Re: [PATCH v2 2/5] mm: add PTE_MARKER_GUARD PTE marker

Vlastimil Babka <vbabka@xxxxxxx> · Mon, 21 Oct 2024 16:54:06 +0200

On 10/21/24 16:33, Lorenzo Stoakes wrote:
> On Mon, Oct 21, 2024 at 04:13:34PM +0200, Vlastimil Babka wrote:
>> On 10/20/24 18:20, Lorenzo Stoakes wrote:
>> > Add a new PTE marker that results in any access causing the accessing
>> > process to segfault.
>> >
>> > This is preferable to PTE_MARKER_POISONED, which results in the same
>> > handling as hardware poisoned memory, and is thus undesirable for cases
>> > where we simply wish to 'soft' poison a range.
>> >
>> > This is in preparation for implementing the ability to specify guard pages
>> > at the page table level, i.e. ranges that, when accessed, should cause
>> > process termination.
>> >
>> > Additionally, rename zap_drop_file_uffd_wp() to zap_drop_markers() - the
>> > function checks the ZAP_FLAG_DROP_MARKER flag so naming it for this single
>> > purpose was simply incorrect.
>> >
>> > We then reuse the same logic to determine whether a zap should clear a
>> > guard entry - this should only be performed on teardown and never on
>> > MADV_DONTNEED or the like.
>>
>> Since I would have personally put MADV_FREE among "or the like" here, it's
>> surprising to me that it in fact it's tearing down the guard entries now. Is
>> that intentional? It should be at least mentioned very explicitly. But I'd
>> really argue against it, as MADV_FREE is to me a weaker form of
>> MADV_DONTNEED - the existing pages are not zapped immediately but
>> prioritized for reclaim. If MADV_DONTNEED leaves guard PTEs in place, why
>> shouldn't MADV_FREE too?
> 
> That is not, as I understand it, what MADV_FREE is, semantically. From the
> man pages:
> 
>        MADV_FREE (since Linux 4.5)
> 
>               The application no longer requires the pages in the range
>               specified by addr and len.  The kernel can thus free these
>               pages, but the freeing could be delayed until memory pressure
>               occurs.
> 
>        MADV_DONTNEED
> 
>               Do not expect access in the near future.  (For the time
>               being, the application is finished with the given range, so
>               the kernel can free resources associated with it.)
> 
> MADV_FREE is 'we are completely done with this range'. MADV_DONTNEED is 'we
> don't expect to use it in the near future'.

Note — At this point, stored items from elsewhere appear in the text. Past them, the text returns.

# ML estimates for materials that may not exist (not first-principles results)

| crystal | space group | case | functional | remark | result |
|---|---|---|---|---|---|
| Ti<sub>9</sub>In<sub>4</sub>C<sub>6</sub>(01-12) slab | P-3m1, no. 164 | - | ML-r2SCAN meta-GGA | - | surface formation energy 1.70 J/m² |
| Au(111) on a LaGaO<sub>3</sub>(120) (orthorhombic perovskite type) substrate | - | - | ML-r2SCAN+rVV10 with HSE06 band edges | - | electron Schottky barrier 2.99 eV |
| Sr<sub>2</sub>Ag<sub>4</sub>AlSn<sub>3</sub>(100) slab | P-4m2, no. 115 | - | ML-r2SCAN meta-GGA | - | work function Φ 3.89 eV |
| TlPO3 | P-421c | - | ML-r2SCAN meta-GGA | - | hole effective mass 2.00 m_0 |
| SrNi2 | R-3m | - | ML-r2SCAN meta-GGA | - | estimated energy band gap 0.00 eV |
| SrNbO2N | I4cm | - | ML-r2SCAN meta-GGA | - | conduction-band effective mass 0.49 m_0 |
| interface between a-Al<sub>0.5</sub>Si<sub>0.5</sub>O<sub>1.07</sub>N<sub>0.46</sub> and GaN | - | - | ML-r2SCAN with hybrid band edges | a learned potential made the glass; this method failed a lab check | ΔE<sub>c</sub> (insulator relative to the semiconductor) 2.92 eV |
| In<sub>0.8125</sub>Ga<sub>0.1875</sub>As<sub>0.3125</sub>P<sub>0.6875</sub>/Mg<sub>0.625</sub>Zn<sub>0.375</sub>Se heterojunction, (001) orientation, at the in-plane lattice constant of InP | - | - | ML-HSE06 + spin-orbit coupling | this method failed a lab check | conduction band offset (second layer relative to the first layer) 0.69 eV |
| SrO/Al<sub>2</sub>O<sub>3</sub>-doped ZnO glass (16.8 mol% SrO and 5.3 mol% Al<sub>2</sub>O<sub>3</sub>) | - | - | ML-r2SCAN+rVV10 | a learned potential made the glass | formation energy E<sub>f</sub> -2.00 eV atom⁻¹ |
| Ta<sub>3</sub>Al<sub>2</sub>C(100) (P4<sub>1</sub>32)/Al<sub>2</sub>TiO<sub>5</sub>(010) (Cmcm) interface | - | - | ML-r2SCAN+rVV10 with HSE06 band edges | this method failed a lab check | electron Schottky barrier 0.52 eV |
| LaZrAs<sub>2</sub>(11-20) slab | R-3m, no. 166 | - | ML-r2SCAN meta-GGA | - | surface formation energy 0.97 J/m² |
| β-Ga<sub>1.25</sub>Al<sub>0.75</sub>O<sub>3</sub>/β-Ga<sub>1.5</sub>In<sub>0.5</sub>O<sub>3</sub> heterojunction, (001) orientation, at the in-plane lattice constant of β-Al<sub>0.75</sub>In<sub>0.5</sub>Ga<sub>0.75</sub>O<sub>3</sub> | - | - | an ML model of a dielectric-dependent hybrid + spin-orbit coupling | this method failed a lab check | valence band offset (first layer relative to the second layer) -0.07 eV |
| AsO<sub>2</sub> (arsenic dioxide) | P2<sub>1</sub>/c, no. 14 | oxygen vacancy | ML-HSE06 hybrid DFT | further charges may be stable | (0/+) thermodynamic transition level above the valence band edge 1.28 eV |
| In3S4 | R-3m | (0001) surface | an ML model of the study of adsorption in HSE06+D4 (starting from r2SCAN's structures) | - | ΔE<sub>ads</sub>(CO) at the HSE06-D4 level -0.20 eV |
| YbBi<sub>2</sub>(041) slab | Cmcm, no. 63 | - | ML-r2SCAN meta-GGA | - | surface formation energy 0.51 J/m² |
| Pb<sub>2</sub>MnMoO<sub>6</sub> | P2<sub>1</sub>/c, no. 14 | - | ML-r2SCAN+U | - | hole effective mass 1.36 m_0 |
| amorphous Si73Al20Y7 oxynitride with 40% N | - | - | ML-HSE06 hybrid DFT | a learned potential made the glass | estimated electronic band gap taking tail states into account 4.49 eV |
| Ba2HfPoO6 | Imma | (101) surface | ML-r2SCAN meta-GGA | - | E<sub>vac</sub> − E<sub>VBM</sub> 4.04 eV |
| monolayer PdS2 on HfSiS | - | - | ML-r2SCAN+rVV10 with HSE06 band edges | this method failed a lab check | electron Schottky barrier 0.76 eV |
| P63/mmc BaAgSb(0001) on P-3m1 La2O3(0001) | - | - | ML-r2SCAN+rVV10 with HSE06 band edges | - | valence band offset (film relative to the substrate) 4.68 eV |
| LuMnIn<sub>2</sub>Te<sub>3</sub>(10-14) slab | R-3m, no. 166 | - | ML-r2SCAN meta-GGA | - | work function Φ 4.10 eV |
| Sb4InSe7 | P-3m1 | (0001) surface | an ML model of the study of adsorption in HSE06+D4 (starting from r2SCAN+rVV10's structures) | - | ΔE<sub>ads</sub>(CO) at the HSE06-D4 level -0.14 eV |
| Ta<sub>2</sub>O<sub>5</sub>-SiO<sub>2</sub>-GeO<sub>2</sub>-La<sub>2</sub>O<sub>3</sub> glass (33.1 mol% SiO<sub>2</sub>, 29 mol% GeO<sub>2</sub> and 4.1 mol% La<sub>2</sub>O<sub>3</sub>, balance Ta<sub>2</sub>O<sub>5</sub>) | - | - | ML-r2SCAN+rVV10 | a learned potential made the glass | formation energy E<sub>f</sub> -2.80 eV atom⁻¹ |
| In impurity in Cu at T = 500 K | - | - | ML-r2SCAN meta-GGA | - | grain-boundary segregation free energy ΔG<sub>seg</sub> -0.56 eV |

I think the description gives a wrong impression. What I think matters it
what happens (limited to anon private case as MADV_FREE doesn't support any
other)

MADV_DONTNEED - pages discarded immediately, further access gives new
zero-filled pages

MADV_FREE - pages prioritized for discarding, if that happens before next
write, it gets zero-filled page on next access, but a write done soon enough
 can cancel the upcoming discard.

In that sense, MADV_FREE is a weaker form of DONTNEED, no?

>>
>> Seems to me rather currently an artifact of MADV_FREE implementation - if it
>> encounters hwpoison entries it will tear them down because why not, we have
>> detected a hw memory error and are lucky the program wants to discard the
>> pages and not access them, so best use the opportunity and get rid of the
>> PTE entries immediately (if MADV_DONTNEED doesn't do that too, it certainly
>> could).
> 
> Right, but we explicitly do not tear them down in the case of MADV_DONTNEED
> which matches the description in the manpages that the user _might_ come
> back to the range, whereas MADV_FREE means they are truly done but just
> don't want the overhead of actually unmapping at this point.

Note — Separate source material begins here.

a-Zr16.4La9.8Ti5.9Si2.8O65 was studied in ML-r2SCAN (remark: a learned potential made the glass), where its static dielectric constant equals 22.4.

a (02-21)-oriented Al2Ti surface [R-3m, rhombohedral] was studied in ML-r2SCAN, where its surface energy equals 1.62 J/m2.

Within ML-r2SCAN+rVV10 with HSE06 band edges, the TiN(001)/rock salt-structured BaO(110) interface is found to have an electron barrier of -0.05 eV.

But it's also defined what happens if user comes back to the range after a
MADV_FREE. I think the overhead saved happens in the case of actually coming
back soon enough to prevent the discard. With MADV_DONTNEED its immediate
and unconditional.

> Seems to be this is moreso that MADV_FREE is a not-really-as-efficient
> version of what Rik wants to do with his MADV_LAZYFREE thing.

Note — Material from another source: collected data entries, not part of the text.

Formula & Symmetry & System & Method & Remark & Result \\
\hline
a-Si$_{0.53}$Al$_{0.47}$O$_{0.36}$N$_{0.93}$ & - & - & ML-r2SCAN with HSE06's shift & a learned potential made the glass; this method failed a lab check & estimated Tauc gap 4.7 eV \\
cubic Cu$_{3}$Y$_{3}$Sb$_{4}$ & I-43d & Li interstitial & an ML model of the study of a defect (r2SCAN+rVV10, against HSE06's band edges) & further charges may be stable & defect's formation energy in mid-gap, under the growth that favours it 1.8 eV \\
cubic CaO (burnt lime) & Fm-3m & (2 1 1)-oriented surface & an ML model of the study of adsorption in HSE06+D4 (starting from r2SCAN's structures) & - & adsorption energy of F by HSE06+D4 -0.2 eV \\
rhombohedral Ti$_{2}$ScCsO$_{6}$ & R-3 & - & ML-PBE0 & - & static dielectric constant 16 \\
amorphous Si33Ca30Al22Ge15 oxide & - & - & ML-r²SCAN & a learned potential made the glass & static dielectric constant 8 \\
film of Ti$_{0.9}$La$_{0.1}$O$_{1.95}$ on 1L-MoS$_{2}$ & - & - & ML-r2SCAN with hybrid band edges & a learned potential made the glass; this method failed a lab check & electron barrier 0.7 eV \\
amorphous Ti45Hf24Sr16Ta15 oxide & - & - & ML-r²SCAN & a learned potential made the glass & static dielectric constant 21 \\
rhombohedral Al$_{4}$LaGe$_{6}$N$_{9}$ & R-3m & - & ML-r²SCAN & - & hole mass 0.8 m_e \\
1L-ZrS$_{2}$/iridium(100) & - & - & ML-r2SCAN+rVV10 with HSE06 band edges & this method failed a lab check & electron barrier 0.7 eV \\
orthorhombic Mn$_{3}$Ti (0 1 0) surface & Immm & - & ML-r²SCAN & - & surface energy 1.9 J/m2 \\
RbCu2Sc3O6 & R-3m & - & ML-r2SCAN, quasi-harmonic to first order & - & mean linear thermal expansion at 300 K by r2SCAN 7 10⁻⁶/K \\
tetragonal Be$_{4}$MgSe$_{5}$ & I-4m2 & temperature: 300 & ML-r2SCAN+rVV10 & - & mean lattice thermal conductivity with one isotope of each element at 300 K by the Boltzmann equation in r2SCAN 38 W/(m K) \\
tetragonal Mg$_{3}$BN$_{3}$ (magnesium boronitride) & P4/mmm & substitutional Sb on the N site & ML-HSE & further charges may be stable & transition level above valence band (+1/0) 0.4 eV \\
Na₂CoO₂ & C2/c & - & ML-r2SCAN+U & - & shear modulus 26 GPa \\
Mg4NpN4 & C2/m & - & ML-r²SCAN & - & hole mass 2.4 m_e \\
a-Ga$_{2}$O$_{3}$–Na$_{2}$O–P$_{2}$O$_{5}$–BaO (63.1 mol% Ga$_{2}$O$_{3}$, 19.4 mol% Na$_{2}$O, 11.7 mol% P$_{2}$O$_{5}$, 5.8 mol% BaO) & - & - & ML-r²SCAN & a learned potential made the glass & static dielectric constant 9 \\
triclinic Zn$_{6}$Ag$_{47}$Pd (0 0 1) surface & P1 & - & ML-RPBE & - & adsorption energy of OOH by RPBE 3.8 eV \\
rhombohedral Mg$_{2}$HCl$_{3}$ & R-3m & substitutional O on the Cl site & ML-r2SCAN+rVV10 with HSE06 band edges & further charges may be stable & transition level above valence band (+1/0) 1.6 eV \\
monoclinic Sc$_{4}$N$_{2}$S$_{3}$ & C2/m & - & ML-r²SCAN & - & mean electron effective mass 1.1 m_e \\
orthorhombic As$_{2}$O$_{7}$Ge$_{2}$ & Pba2 & - & ML-r2SCAN+rVV10 & without LO-TO splitting & highest zone-center phonon frequency 987 cm-1 \\
a-Ta$_{2}$O$_{5}$–La$_{2}$O$_{3}$–ZrO$_{2}$–TiO$_{2}$ (30 mol% Ta$_{2}$O$_{5}$, 23.8 mol% La$_{2}$O$_{3}$, 24.6 mol% ZrO$_{2}$, 21.5 mol% TiO$_{2}$) & - & - & ML-r2SCAN+rVV10 & a learned potential made the glass & density 6.6 g/cm³ \\
trigonal Sc$_{3}$NiO$_{6}$ & P-3m1 & - & ML-r2SCAN+U & - & shear modulus 62 GPa \\
1L-Sb$_{2}$Te$_{3}$/hafnium ditelluride & - & - & ML-r2SCAN+rVV10 with HSE06 band edges & this method failed a lab check & electron barrier 0.4 eV \\
largely disordered Sn$_{3}$Ir gate electrode on alumina, with 7 O/nm² at the interface & - & - & ML-r²SCAN & a learned potential made the glass; this method failed a lab check & effective work function 4.9 eV \\
tetragonal In$_{2}$ZnSiN$_{4}$ & I-4 & carriers: holes & ML-HSE06 with spin-orbit coupling where it matters, averaged at 300 K, over all directions & - & mean hole mass in HSE06 1.1 mₑ \\
cubic SiCo$_{2}$ & Fd-3m & - & ML-r²SCAN & - & shear modulus 102 GPa \\
rhombohedral MoMgF$_{6}$ & R-3 & - & ML-r2SCAN+U+rVV10 & - & bulk modulus 28 GPa \\
cubic Cd$_{3}$HgSe$_{4}$ & P-43m & Se-on-Hg antisite defect & ML-HSE & further charges may be stable & transition level above valence band (+1/0) 0.4 eV \\
ScFe3Sn5Sb2 & Fmm2 & - & ML-r²SCAN & - & formation energy 0.0 eV/atom \\
cubic SnAl$_{3}$N & Pm-3m & - & ML-r²SCAN & - & plasma frequency 6.0 eV \\
Cr3Fe6Co2Ir13 & Ima2 & - & ML-r²SCAN & - & plasma frequency 2.7 eV \\
Ge3SSe2 & P3m1 & Sb on Ge's site & ML-DD-RSH-CAM & further charges may be stable & transition level above valence band (0/-1) 0.4 eV \\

I think that further optimizes MADV_FREE, which is already more optimized
than MADV_DONTNEED.

>>
>> But to extend this to guard PTEs which are result of an explicit userspace
>> action feels wrong, unless the semantics is the same for MADV_DONTEED. The
>> semantics chosen for MADV_DONTNEED makes sense, so MADV_FREE should behave
>> the same?
> 
> My understanding from the above is that MADV_FREE is a softer version of
> munmap(), i.e. 'totally done with this range', whereas MADV_DONTNEED is a
> 'revert state to when I first mapped this stuff because I'm done with it
> for now but might use it later'.